Nothing I can verify but the Soviets had a nasty habit of rounding up everyone in German POW camps and sending them all back to the Motherland. Many of those POWs were Allied soldiers and most never were released to go back to their respective nations. Of course the Soviets denied that any such POWs existed, until 1991 when the USSR collapsed into its regional districts. They admitted to having prisoners from Korea, Viet Nam and from earlier wars.
Maybe someone with much more knowledge than I on this subject could make a comment.
An old neighbor of mine, now deceased, was a Soviet POW. He was given the chance of going home or becoming a citizen of the USSR. He told me many men decided to stay. Many had forgotten how to speak their home tongue well anymore and spoke fluent Russian.
One other thing, many of the men he was in the original Gulag with were Soviet soldiers that had been captured by the Axis and held in detention camps. Others were Soviets that had agreed to fight for the Axis to get out of the internment camps. Both were death sentences one way or another. He also told me the Soviet troops were kept apart from the Axis prisoners and were treated much more harshly than he was. In less than 5 years, all of them were either gone or dead. Starved and worked until they committed suicide or were outright shot when they could no longer do their assigned jobs.

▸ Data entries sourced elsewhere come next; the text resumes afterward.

At the PBEsol (partly with r²SCAN force constants) + T-matrix and Boltzmann transport level, Hf on Ga's site in ZnInGaO4 in R3m (ordered model, charge +1, no free-carrier scattering, 1e20 defects/cm³) (remark: the same calculation in r2SCAN missed its lab check on dopants that give free carriers; the real, disordered material conducts heat much less well) shows a ⟨τ_ph-def⁻¹⟩ at 0.5 THz (mass difference only) of 0.016 ns⁻¹, a ⟨τ_ph-def⁻¹⟩ at 1 THz (mass difference only) of 0.27 ns⁻¹, a ⟨τ_ph-def⁻¹⟩ at 1.5 THz (mass difference only) of 1.8 ns⁻¹, a ⟨τ_ph-def⁻¹⟩ at 2 THz (mass difference only) of 7.3 ns⁻¹, a ⟨τ_ph-def⁻¹⟩ at 3 THz (mass difference only) of 21 ns⁻¹ and a ⟨τ_ph-def⁻¹⟩ at 4 THz (mass difference only) of 41 ns⁻¹.
At the transition-state theory on r²SCAN-D4//PBE0-D3(BJ) level, the gas-phase reaction InF3 + H2S → InF2(SH) + HF (remark: not checked against measurements; the saddle lies below the separated products; the reactants first form a complex; the barrier from the reactants' complex may be much higher; at the collision or kT/h limit) shows a decadic logarithm of the rate per molecule (s⁻¹) at T = 400 °C with 100 Pa of the co-reactant of 6.8.
At the RPBE on rescaled r²SCAN geometries level, a free-standing (100) slab, 0.41 nm thick, of silver in Fm-3m (2 monolayers) shows a density of states at the Fermi level of 0.338 states/(eV atom).
According to DFT (PBEsol), the band of the Ga-F stretch of F bonded to Ga (6 modes per cell) on GaN(10-10), with one F on each top Ga and one H on each top N (1.0 nm² surface cell) (remark: not checked against measurements) has an I_IR per cell (E ⊥ surface) of 110 km/mol.
At the HSE06 on r²SCAN+rVV10 geometries level, Ti-site-substituted SrTiO3 in the perovskite structure (1 C per 4 f.u.) (stress-free P1 structure) (remark: not checked against measurements) shows a calculated bandgap of 3.8 eV.
According to r²SCAN+rVV10, a freestanding HfO2 membrane with (101) faces and 8 cation layers, derived from the polar oIII polymorph (Pca2_1) (P ∥ c, 3 H2O(ads) per face, 36 Å² cell) (remark: not checked against measurements; it may have no barrier to the lower form; only metastable) has a mean metal–H2O distance for H2O bonded to 1 metal atom at the positive polar face of 2.31 Å and an avg. Bader partial charge of H2O (bound to 1 cation, positive polar surface) of 0.00 e.
At the B2GP-PLYP-D3(BJ)//ωB97X-D3(BJ) level, the electron-induced heterolytic cleavage CClI3 → CI3⁺ + Cl⁻ in the gas phase (remark: not checked against measurements) shows a thermodynamic energy threshold E_thr at 0 K of 6.61 eV.
According to r²SCAN+rVV10, a gain peak (mostly the wag of CH2 bonded to two C) in the infrared difference spectrum (after less before, reacting groups only, field normal to the surface, 20 cm-1 line width) of the step Si-H* + Si(nPr)(OMe)3 → Si-Si(nPr)(OMe)2* + MeOH on Si(100)-(2×1), with one H on each dimer atom (1.2 nm² cell) (remark: the product may have lower forms) has a harmonic vibrational wavenumber ν̃ of 1353 cm⁻¹.
According to r2SCAN meta-GGA, Ti solute at the Σ5(310)[001] STGB in fcc Al (preferred interstitial site, areal solute density 1/1.01 nm⁻²) (remark: this method missed its lab check; may depend on the cell's size) has a segregation energy ΔE_seg from a bulk Al substitutional site (negative if bound) of 0.72 eV.
At the PBEsol (partly with r²SCAN force constants) + T-matrix and Boltzmann transport level, the point defect Na_Ga in beta-gallium oxide in C2/m (q = -2 defects on Ga(oct) sites at 1E20/cm³, excl. free-carrier scattering) (remark: the same calculation in r2SCAN missed its lab check on dopants that give free carriers; the defect's scattering is probably a little low) shows an avg. phonon-defect scattering rate (ΔIFC only, f = 1.5 THz) of 2.0 ns⁻¹, an avg. phonon-defect scattering rate (ΔIFC only, f = 2 THz) of 9.0 ns⁻¹, an avg. phonon-defect scattering rate (ΔIFC only, f = 3 THz) of 70 ns⁻¹, an avg. phonon-defect scattering rate (ΔIFC only, f = 4 THz) of 74 ns⁻¹ and an avg. phonon-defect scattering rate (ΔIFC only, f = 6 THz) of 76 ns⁻¹.
At the DD-PBE0 on r²SCAN geometries level, an extra Ir atom in amorphous HfSiO4 (charge -1, Fermi level at mid-gap, mean over cells' lowest sites) (remark: not checked against measurements; a learned potential made the glass) shows an E_sol vs. isolated Ir atom of -1.90 eV.
At the r²SCAN+rVV10 level, one Rh atom on free-standing monolayer h-BN with a 21.8° tilt boundary of pentagons and heptagons, with N-N bonds (remark: not checked against measurements; the highest hop lies on one face, not in the crossing) shows a ΔE‡ for downward passage through the sheet, relative to the landing site on the upper face of 1.31 eV and a through-sheet diffusion barrier from below, starting at the landing site of 1.78 eV.
According to optB88-vdW//rev-vdW-DF2, the elementary step AlHCl2* → AlCl2* + H* at the Al/Co-terminated (110) surface of CoAl (remark: the same calculation in rev-vdW-DF2 missed its lab check) has an energy barrier for the surface reaction from the adsorbed initial state of 0.04 eV and a transition-state energy relative to the gas-phase reactant of -2.63 eV.
At the rev-vdW-DF2 level, the cleavage of Al(CH3)3* into Al(CH3)2* and CH3* on the aluminum-terminated (001) face of theta-CuAl2 already bearing 4.1 adsorbed CH3 per square nanometer (supercell area of 1.46 nm²) (remark: the saddle has no imaginary mode on a rigid slab; the surface itself rearranges) shows a d(Al–C) at the transition state for the bond being cleaved of 2.25 Å, a net atomic Bader charges summed over the adsorbate in the transition state of -0.30 e and a zero-point vibrational energy correction to the forward reaction barrier of 0.01 eV.
According to optB86b-vdW, a bilayer of WSSe (S-W-Se from the bottom) on MoSSe (Se-Mo-S from the bottom) in AbA BcB stacking (stacking listed bottom to top, anions in uppercase, layers strained to a common in-plane lattice constant) (remark: not checked against measurements) has a change in electrostatic potential from the bottom vacuum to the top vacuum of -52.7 mV, an interlayer shear mode of rigid layers of 17.9 cm⁻¹ and an interlayer breathing mode of rigid layers of 30.2 cm⁻¹.
At the PBEsol on r²SCAN geometries level, W diffusing by the vacancy mechanism in rhenium in P63/mmc (substitutional on the Re site, paired with V_Re) (remark: not checked against measurements) shows an E_m (3D) of 1.77 eV, an energy of the highest solute–vacancy exchange transition state above the lowest-energy solute–vacancy pair of 1.14 eV and a solute–vacancy binding energy (positive = attractive) of 0.11 eV.
According to HSE06-D3(BJ)//r²SCAN+rVV10, the reaction In* + CH3OH(g) → In(OCH3)* + H* (on O) at a top In atom (originally bonded to 5 O) on bare bixbyite In2O3(111) (1.78 nm² cell) (remark: not checked against measurements; a state may be metastable) has a reaction energy for uptake of the ligand of -0.72 eV.
According to r2SCAN meta-GGA, a Zn atom (bonded to 4 O; 2.45 Å from the defect) at interstitial H (charge +1; as a hydroxyl; nearest metals Zn at 2.4 Å, Zn at 2.4 Å, Zn at 2.5 Å, Ga at 2.6 Å and Ga at 2.7 Å) in a-Ga-Zn-O (cation ratio Ga:Zn = 1:1) (remark: such values missed their lab check; a learned potential made the glass; includes a lasting rearrangement of the glass) has a ⁶⁷Zn NQCC (C_Q) of 15.1 MHz and a η (EFG) of 0.76.
At the r²SCAN+rVV10//rev-vdW-DF2 level, Al(N(CH3)2)2I* → Al(N(CH3)2)I* + N(CH3)2* on the Al/Sc-terminated Al3Sc(111) surface (remark: the same calculation in rev-vdW-DF2 missed its lab check) shows an energy barrier for the surface reaction from the adsorbed initial state of 0.69 eV and a transition-state energy relative to the gas-phase reactant of -1.61 eV.
At the r²SCAN ΔSCF level, an O atom (neighbours Zn at 2.06 Å (which has 4 O), In at 2.09 Å (4 O), In at 2.12 Å (5 O); 2.04 Å from the defect) at an O vacancy (charge +2; the missing O was bonded to 4 In; nearest metals In at 1.8 Å, In at 2.2 Å, In at 2.2 Å, In at 2.8 Å and In at 3.6 Å) in amorphous InGaZnO_x (In/Ga/Zn molar ratio 5/1/6) (remark: not checked against measurements; a learned potential made the glass; includes a lasting rearrangement of the glass; without the cell's charged background, about 0.2 eV higher per unit of positive charge) shows an O 1s binding energy relative to the average for oxygen in the defect-free film of 0.20 eV.
According to ωB97M-V//ωB97X-D3(BJ), the gas-phase oxidative addition Ru(Me-amd)2(CO) + NH3 → RuH(Me-amd)2(NH2)(CO) (Me-amd: N,N'-dimethylacetamidinate) (remark: this method missed its lab check on transition metals' reaction enthalpies; a species has a lower, rearranged form) has a 298 K reaction enthalpy of 67.3 kJ/mol, a free enthalpy of reaction Δ_rG at 100 °C and 1 bar of 131.9 kJ/mol, a free enthalpy of reaction Δ_rG at 200 °C and 1 bar of 148.0 kJ/mol, a free enthalpy of reaction Δ_rG at 300 °C and 1 bar of 163.7 kJ/mol and a free enthalpy of reaction Δ_rG at 400 °C and 1 bar of 179.1 kJ/mol.
According to B3LYP-D4/C-PCM with no outer waters, [Ru(C6H5O2)(H2O)4]2+ in water (octahedral, doublet, ligand bound by 1 phenolic O and 1 phenolic OH, protonated at coordinated phenolic O; ligand, in any protonation state: catecholate) has an O–H bond length for the most positively charged H of 0.975 Å, a zero-point vibrational energy of 528.9 kJ/mol and a number of atoms coordinated to Ru of 6.
According to rev-vdW-DF2//r²SCAN+rVV10, the removal of one surface atom as AuBr2(g) on Br-covered Au(100) at a coverage of 17.8 Br atoms/nm², starting from the clean surface (1.34 nm² supercell) (remark: not checked against measurements; a rebuilt layer, which a real surface needn't reach; an upper bound) has an energy of removal at the most favourable site found, using surface ligands where any are needed of 0.94 eV.
According to r2SCAN meta-GGA, Te-doped monoclinic ZrO2 (P21/c) with 6.25% of cation sites substituted (cell and ions relaxed to zero stress, single Zr30Te2O64 SQS cell) (remark: not checked against measurements) has a smallest pseudocubic lattice constant of 5.176 Å, a second-longest pseudocubic lattice parameter of 5.227 Å and a length of the longest pseudocubic cell edge of 5.362 Å.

Those were harsh times. Those methods were exported by the Soviets all over the world. We see many of them in use to this day.
Slaves are highly profitable chattel. These men were slaves. Right now, there are more slaves in the world than ever in recorded history. Slavery is alive and thriving. Don't believe a thing the UN tells you. The UN and many of its member nations are the biggest most profitable slavers the world has ever seen. Another good reason to disband that gang of international criminals.
Many years ago, I worked with a man who had joined the Nazi Party in 1928, served in the Wehrmacht 1938-40, discharged in 1940 and joined the Waffen-SS because he KNEW they were going to take a crack at Russia. He got out of Stalingrad in a clapped-out JU-52, one of the last SS out; the Russians had already announced that they would take NO SS prisoners. He was finally taken prisoner in Berlin, 3 or 4 days before it all ended. He got home in 1947 after 2-1/2 years of very hard slave-labour in Poland and Russia, repatriated out of Rostov.
He was a helluvva good boss and a great guy to work with and for. All he asked was that you watch how he did something and then do your level best to do it his way.
I asked him once about his feelings regarding the War and he did admit to hating one person only: Marshal Zhukov. I asked him why.
"He WASTED his men!"
Yes, Russian losses were fantastic.... but they did not have to be. At LEAST 50% of Russian combat losses were unnecessary. So was the shooting in the backs by the NKVD; how many that accounted for will never be known or admitted.
One estimate I saw, many years ago, was that a known 600 Canadians were in German KG camps which were overrun by the Soviets and evacuated East.
NONE ever came home.
And NO Canadian Government has ever raised the question.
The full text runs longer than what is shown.